Linux noob hurdles

Nothing, empty response. Yeah, it works well on Windows I use it every day with my keyboard. I didn’t want to swap hardware also because HP has been sneaky and blocks the system from booting if detects a different wifi/bluetooth card. Thanks a lot for all the help, I really really appreciated it!

One last idea sparked in my teensy lightbulb: check if there’s any hp drivers messing with you

lsmod | grep hp

Lemme know if it prints out anything like hp_wmi or the like

hp_wmi                 16384  0
sparse_keymap          16384  1 hp_wmi
hp_accel               28672  0
lis3lv02d              20480  1 hp_accel
wmi                    24576  3 hp_wmi,wmi_bmof,mxm_wmi
hp_wireless            16384  0

This is what it says. Can’t see anything referring to the bluetooth.

No but since bt & wifi is on the same card, blacklisting the hp_wmi driver might just do the trick if we’re lucky, and you should be able to load the rtbth module.
The wmi module iirc reads the state of the nic & decides if you can activate the switch for both wifi & bt, so if your bt would be hardware blocked or the like then that could’ve been the issue this whole time.

sudo echo ‘blacklist hp_wmi’ > /etc/modprobe.d/blacklist-hp_wmi.conf && reboot

If we’re unlucky it’s gonna break your wifi and not even fix bt for that matter.
If that’s the case then just remove the file you created.

sudo rm /etc/modprobe.d/blacklist-hp_wmi.conf && reboot

I’m going to take a shot at this tomorrow maybe. I wasted way too much time on this thing today. To be honest I’m not liking all of this messing around for nothing. I think that there are machines inadventertly made for Linux and some that are not. I happend to be unlucky and my notebook is not made for Linux.

I know the feels, but things are usually fixable once you figure out what’s causing which issues. Might be the hardware, might be the software.
I’ve had laptops that needed some blacklisting for devices to work properly. Heck even on a thinkpad.

you do know that uefi bios ( secure boot) was designed to prevent anything but an authorized os from installing ( a micro sith trick to f### over anyone’s chances to install linux)
but going into bios and disabling it works around that.
(Im highly surprised they haven’t made the bios uefi only! ( But that would be a mistake that could bring legal charges against the makers)) as we all know lawyers just love anti competition lawsuits

Well the Nvidia driver is working flawlessly. I can switch manually between the integrated graphics and the Nvidia one. Why this driver shouldn’t work because of secure boot?

Dude, I am so glad I read your thread within a reasonable time frame so that you don’t have to beat your damn head against the wall like I had been for weeks and suffering reinstalls after reinstalls that would seem fine for a few days until things just broke all over again.

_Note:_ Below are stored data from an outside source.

Relaxed structures: Te4O9

In Te4O9, one Te atom in 8 (6-fold site) was replaced by Li, Cr or W. All runs used one cell of 26 atoms, in which the atoms and the lattice relaxed.

Te4O9 (R-3), relaxed in rev-vdW-DF2 (VASP):
{"group": "R-3", "cell": {"a": 9.401, "c": 14.389}, "sites": [["O", "18f", 0.0213, 0.1747, 0.2619], ["O", "18f", 0.0269, 0.7708, 0.5479], ["O", "18f", 0.0351, 0.1817, 0.902], ["Te", "6c", 0, 0, 0.1814], ["Te", "18f", 0.0214, 0.2824, 0.5825]]}

Li substituting for Te (6-fold site) in Te4O9 (R-3), 1 in 8, spin-polarized, relaxed in rev-vdW-DF2 (VASP):
{"group": "R3", "cell": {"a": 9.573, "c": 14.819}, "sites": [["Li", "3a", 0, 0, 0.224], ["O", "9b", 0.0629, 0.1879, 0.9295], ["O", "9b", 0.0784, 0.2401, 0.2642], ["O", "9b", 0.0792, 0.5706, 0.1949], ["O", "9b", 0.143, 0.3768, 0.0869], ["O", "9b", 0.174, 0.0393, 0.7659], ["O", "9b", 0.1752, 0.759, 0.7984], ["Te", "3a", 0, 0, 0.8537], ["Te", "9b", 0.0005, 0.3491, 0.5182], ["Te", "9b", 0.0131, 0.7111, 0.4161]]}

Li substituting for Te (6-fold site) in Te4O9 (R-3), 1 in 8, spin-polarized, relaxed in r2SCAN+rVV10 (VASP):
{"group": "R3", "cell": {"a": 9.467, "c": 14.852}, "sites": [["Li", "3a", 0, 0, 0.2255], ["O", "9b", 0.06, 0.1868, 0.9281], ["O", "9b", 0.0765, 0.2421, 0.2636], ["O", "9b", 0.0783, 0.5708, 0.1914], ["O", "9b", 0.1405, 0.3725, 0.0879], ["O", "9b", 0.1722, 0.0329, 0.7672], ["O", "9b", 0.1752, 0.7572, 0.8015], ["Te", "3a", 0, 0, 0.8531], ["Te", "9b", 0.0014, 0.3504, 0.5175], ["Te", "9b", 0.0094, 0.7072, 0.4165]]}

Cr substituting for Te (6-fold site) in Te4O9 (R-3), 1 in 8, relaxed in rev-vdW-DF2 (VASP):
{"group": "R3", "cell": {"a": 9.436, "c": 13.994}, "sites": [["Cr", "3a", 0, 0, 0.2013], ["O", "9b", 0.0264, 0.169, 0.258], ["O", "9b", 0.0276, 0.7702, 0.5484], ["O", "9b", 0.0337, 0.1811, 0.9027], ["O", "9b", 0.1042, 0.409, 0.1179], ["O", "9b", 0.1746, 0.1536, 0.7348], ["O", "9b", 0.1747, 0.1397, 0.1025], ["Te", "3a", 0, 0, 0.8157], ["Te", "9b", 0.0344, 0.2829, 0.5826], ["Te", "9b", 0.068, 0.7039, 0.0808]]}

Cr substituting for Te (6-fold site) in Te4O9 (R-3), 1 in 8, relaxed in r2SCAN+rVV10 (VASP):
{"group": "R3", "cell": {"a": 9.354, "c": 14.009}, "sites": [["Cr", "3a", 0, 0, 0.1999], ["O", "9b", 0.0207, 0.1681, 0.2569], ["O", "9b", 0.0313, 0.7692, 0.5476], ["O", "9b", 0.0331, 0.1794, 0.8999], ["O", "9b", 0.106, 0.4085, 0.1209], ["O", "9b", 0.1744, 0.1541, 0.7363], ["O", "9b", 0.1749, 0.142, 0.102], ["Te", "3a", 0, 0, 0.8146], ["Te", "9b", 0.0359, 0.2866, 0.5824], ["Te", "9b", 0.0675, 0.7014, 0.0825]]}

W substituting for Te (6-fold site) in Te4O9 (R-3), 1 in 8, relaxed in rev-vdW-DF2 (VASP):
{"group": "R3", "cell": {"a": 9.436, "c": 14.208}, "sites": [["O", "9b", 0.0187, 0.1747, 0.2567], ["O", "9b", 0.0271, 0.7659, 0.5497], ["O", "9b", 0.0344, 0.1817, 0.9024], ["O", "9b", 0.1091, 0.4176, 0.1205], ["O", "9b", 0.1745, 0.1529, 0.7371], ["O", "9b", 0.1754, 0.1525, 0.0976], ["Te", "3a", 0, 0, 0.8181], ["Te", "9b", 0.0289, 0.2829, 0.5847], ["Te", "9b", 0.0725, 0.6896, 0.0833], ["W", "3a", 0, 0, 0.1859]]}

W substituting for Te (6-fold site) in Te4O9 (R-3), 1 in 8, relaxed in r2SCAN+rVV10 (VASP):
{"group": "R3", "cell": {"a": 9.365, "c": 14.26}, "sites": [["O", "9b", 0.0146, 0.1739, 0.2553], ["O", "9b", 0.0309, 0.7653, 0.5484], ["O", "9b", 0.0326, 0.1792, 0.8997], ["O", "9b", 0.1105, 0.4161, 0.1233], ["O", "9b", 0.174, 0.1537, 0.7389], ["O", "9b", 0.1755, 0.1535, 0.0979], ["Te", "3a", 0, 0, 0.8168], ["Te", "9b", 0.0311, 0.2864, 0.5837], ["Te", "9b", 0.0707, 0.6887, 0.0849], ["W", "3a", 0, 0, 0.1867]]}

This problem is almost certainly due to a UEFI bug in your notebook. Especially since it happens to be an HP notebook that is also a few years old, which are said to be the most commonly affected.

Basically, the issue is that it doesn’t read EFI variables the way its supposed to in its boot list and duplication occurs if you have multiple operating systems installed bare metal. If the list becomes too populated, eventually it becomes impossible to boot anything unless you can manually specify which boot device you want in the UEFI (which is so absurdly inconvenient if you’re dual-booting bare metal, that it’s basically not acceptable.) The reason it got past testing is because the vast, vast majority of computer users only use 1 Operating System, and it works just fine like that.

This is also why it proved very difficult for me to find any results in research! I ran into this head first on my old 2014 motherboard (Asus Z-97 AR, one of the few standalone motherboards affected instead of laptops) and at last found other users on various parts of the web who could confirm the same thing was happening on some of their hardware.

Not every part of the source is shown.